Tim Vickery’s Notes from South America
Fluminense against Botafogo is known as “the grand-dad classic”. The Rio clash has been played since 1905, making it the oldest of Brazil’s big derby games. The latest instalment was on Saturday – a dreary goalless draw played in the Maracana stadium in front of 7,126 paying customers – a figure boosted by curious tourists.
But this, officially, is not pre-season. This game took place in the second round of the Rio State Championships, which drags out until mid May before being instantly forgotten, giving way to the national league.
There were even grounds for thinking that Saturday’s game turned out to be better than expected. Fluminense are in enormous financial problems, and have just ripped up the contracts of some of their senior players. The situation of Botafogo is a little better, but they are getting by on meagre resources. The players are still nowhere near peak fitness, forced back into competitive action after a couple of weeks of pre-season training. And the game took place in sapping high summer heat. All the ingredients were in place, then, for a game which was almost as tiring to watch as it must have been to play.
And it gets worse. The next games these two famous teams will play are bound to attract considerably less interest than Saturday’s derby. In the third round Botafogo are at home to tiny Boavista, while Fluminense travel a few miles to meet Madureira, a team with an interesting past but, these days, with a very small support base.
So, instead of starting with the bang that its tradition warrants, the Brazilian season limps into half life, cluttered by meaningless matches. The big clubs play too often. The small clubs do not play enough – many of them have little or nothing to do once they have been knocked out of their state championship, usually by mid-April.

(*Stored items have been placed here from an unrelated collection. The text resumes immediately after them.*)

O 4.569 10.676 14.938
O 6.21 0.732 14.97
C 3.878 3.415 15.052
H 7.02 8.265 15.152
H 4.631 4.145 15.365
O 7.11 7.327 15.383
O 0.146 7.769 15.414
O 8.419 5.061 15.603
O 11.151 5.309 15.819
H 1.337 11.897 15.783
O 11.127 0.934 15.859
H 11.958 1.45 15.872
H 9.342 4.903 15.886
H 3.168 0.506 15.953
O 1.598 1.901 15.987
H 7.621 3.686 16.049
H -0.058 4.839 16.045
O 7.312 2.761 16.17
C 2.133 0.598 16.296
Si 2.594 3.168 16.346
H 2.75 6.168 16.39
O 1.557 4.45 16.474
C 2.075 5.653 17.081
H 1.23 6.303 17.306
H 2.09 0.42 17.372
H 4.96 1.777 17.424
O 3.25 2.93 17.813
H 5.268 3.448 17.919
H 2.603 5.41 18.006
C 4.613 2.588 18.073
H 4.679 2.266 19.113

A slab (4 C, 24 H, 63 O and 30 Si atoms), relaxed in r2SCAN+rVV10 with the first 34 atoms held:
121
Lattice="12.0481 0 0 -0.1842 12.0409 0 0 0 30" pbc="T T F"
H 6.495 8.504 6
H 1.397 2.37 6.221
H 5.891 4.253 6.189
H 11.44 11.547 6.235
O 0.269 11.591 6.618
O 0.771 2.226 6.933
O 8.161 3.645 7.092
H 10.633 4.226 7.212
Si 6.606 3.958 7.436
Si 6.571 8.685 7.449
Si 0.771 0.764 7.654
O 7.192 10.182 7.744
H 2.94 4.14 7.884
Si 9.444 3.98 8.027
O 5.941 2.668 8.148
O 7.549 7.546 8.092
O 5.076 8.57 8.086
O 2.237 0.405 8.21
O 6.488 5.182 8.481
O 9.145 0.083 8.704
O 11.695 0.874 8.784
O 9.067 5.368 8.81
O 3.884 10.753 8.875
O 9.703 2.679 8.951
Si 7.654 6.183 8.968
Si 7.948 10.878 9.001
Si 3.326 0.06 9.346
Si 10.2 1.178 9.301
Si 4.285 9.267 9.312
O 8.806 9.659 9.647
O 2.968 8.441 9.835
O 6.863 11.426 10.101
O 5.329 9.28 10.562
O 2.308 11.819 10.685
Si 3.015 4.296 9.329
O 3.013 5.892 9.465
O 4.473 1.164 9.662
Si 5.366 2.517 9.67
O 4.383 3.747 9.992
O 1.802 3.588 10.143
O 7.311 6.418 10.535
Si 2.842 7.022 10.576
O 6.531 2.628 10.81
O 10.352 1.093 10.902
Si 9.196 9.466 11.215
O 1.397 6.789 11.273
O 10.688 9.978 11.486
O 11.731 3.274 11.556
O 4.124 7.033 11.587
Si 1.299 3.318 11.662
O 8.991 7.953 11.714
Si 7.112 11.491 11.704
O 9.05 3.18 11.784
Si 10.457 2.356 11.92
Si 4.955 8.406 11.913
O 7.977 0.862 12.021
Si 7.615 2.433 12.005
Si 7.644 7.078 11.966
Si 2.005 0.29 12.136
O 8.18 10.358 12.107
O 1.959 1.925 12.216
O 0.32 11.807 12.345
O 6.399 7.997 12.497
O 1.693 4.582 12.629
Si 1.165 6.128 12.747
O 5.871 11.34 12.732
O 3.969 9.275 12.849
Si 11.451 10.564 12.783
O 7.917 6.034 13.164
O 11.699 6.17 13.335
O 0.309 9.336 13.304
O 2.751 11.638 13.276
O 10.733 1.813 13.412
O 7.135 2.745 13.52
O 1.968 7.176 13.707
O 10.382 11.185 13.862
Si 3.366 10.29 13.958
H 4.124 5.532 14.079
Si 1.191 8.46 14.363
Si 5.954 11.284 14.384
Si 10.311 0.658 14.456
H 7.995 10.372 14.463
Si 8.247 6.442 14.718
O 9.68 7.216 14.71
O 8.748 0.888 14.779
H 4.664 4.005 14.799
Si 11.182 6.647 14.829
Si 7.41 1.835 14.867
H 2.419 2.852 14.859
O 2.296 9.505 14.896
O 7.122 10.25 14.858
O 4.567 10.696 14.942
O 6.232 0.733 14.972
H 0.651 2.927 15.03
C 4.409 5.047 15.016
H 7.013 8.29 15.144
H 5.32 5.537 15.377
O 7.1 7.353 15.383
O 0.103 7.839 15.384
C 1.599 3.157 15.517
O 8.418 5.094 15.616
O 11.25 0.885 15.756
O 1.641 4.573 15.768
H 9.34 4.956 15.911
O 11.141 5.389 15.851
H 7.653 3.688 16.037
H -0.008 5.018 16.028
O 7.377 2.754 16.17
Si 3.083 5.211 16.291
H 11.209 0.25 16.474
H 1.657 2.605 16.459
O 2.676 6.755 16.612
H 4.487 7.799 16.613
H 4.728 2.832 17.164
C 3.611 7.626 17.25
H 3.114 8.581 17.425
O 3.509 4.457 17.671
H 5.586 4.265 17.756
C 4.677 3.667 17.87
H 3.939 7.209 18.207
H 4.641 3.27 18.885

The current organisation of the calendar would appear to suit no one – except the local state federations, who hold the balance of power inside the CBF, Brazil’s FA.
There is a giant question looming over the Brazilian game. The big clubs are forced into a structure which is not in their interests. They play meaningless, loss making matches, making it harder to attract good players. The current arrangement kills off the start of the national championship; a league needs a pause beforehand to start hot, and fulfil its potential. But there is no pause in Brazil. The State Championships come to a close less than a week before the league starts, greatly undermining any ‘big kick off’ effect. Why, then, do the big clubs stay put? Why do they choose not to break away and form their own league?
Perhaps part of the answer emerges in recent figures, showing that Brazilian football sold a total of 1630 players abroad last year – an 18 per cent increase on the previous year.
The sad truth about Brazilian football is that it has become an export industry – and this has distorted the priorities of those involved.
Youngsters these days dream of a move abroad. This is often encouraged by their families, imagining all the money that could be coming their way. Agents are looking to profit from the deals. And the clubs are often desperate to sell. They need to make some sales to balance the books, or to pay off the wage bill from two month’s back.
There are opportunities for people to make money from licit means, and from illicit. Undeniably, the preservation of the status quo works in the interests of the unscrupulous. As long as Brazilian football is badly organised, it is operating well below its financial potential. And as long as it is operating well below its financial potential, clubs will need to sell players. And as long as clubs need to sell players, there is a chance for those on the inside to take a cut.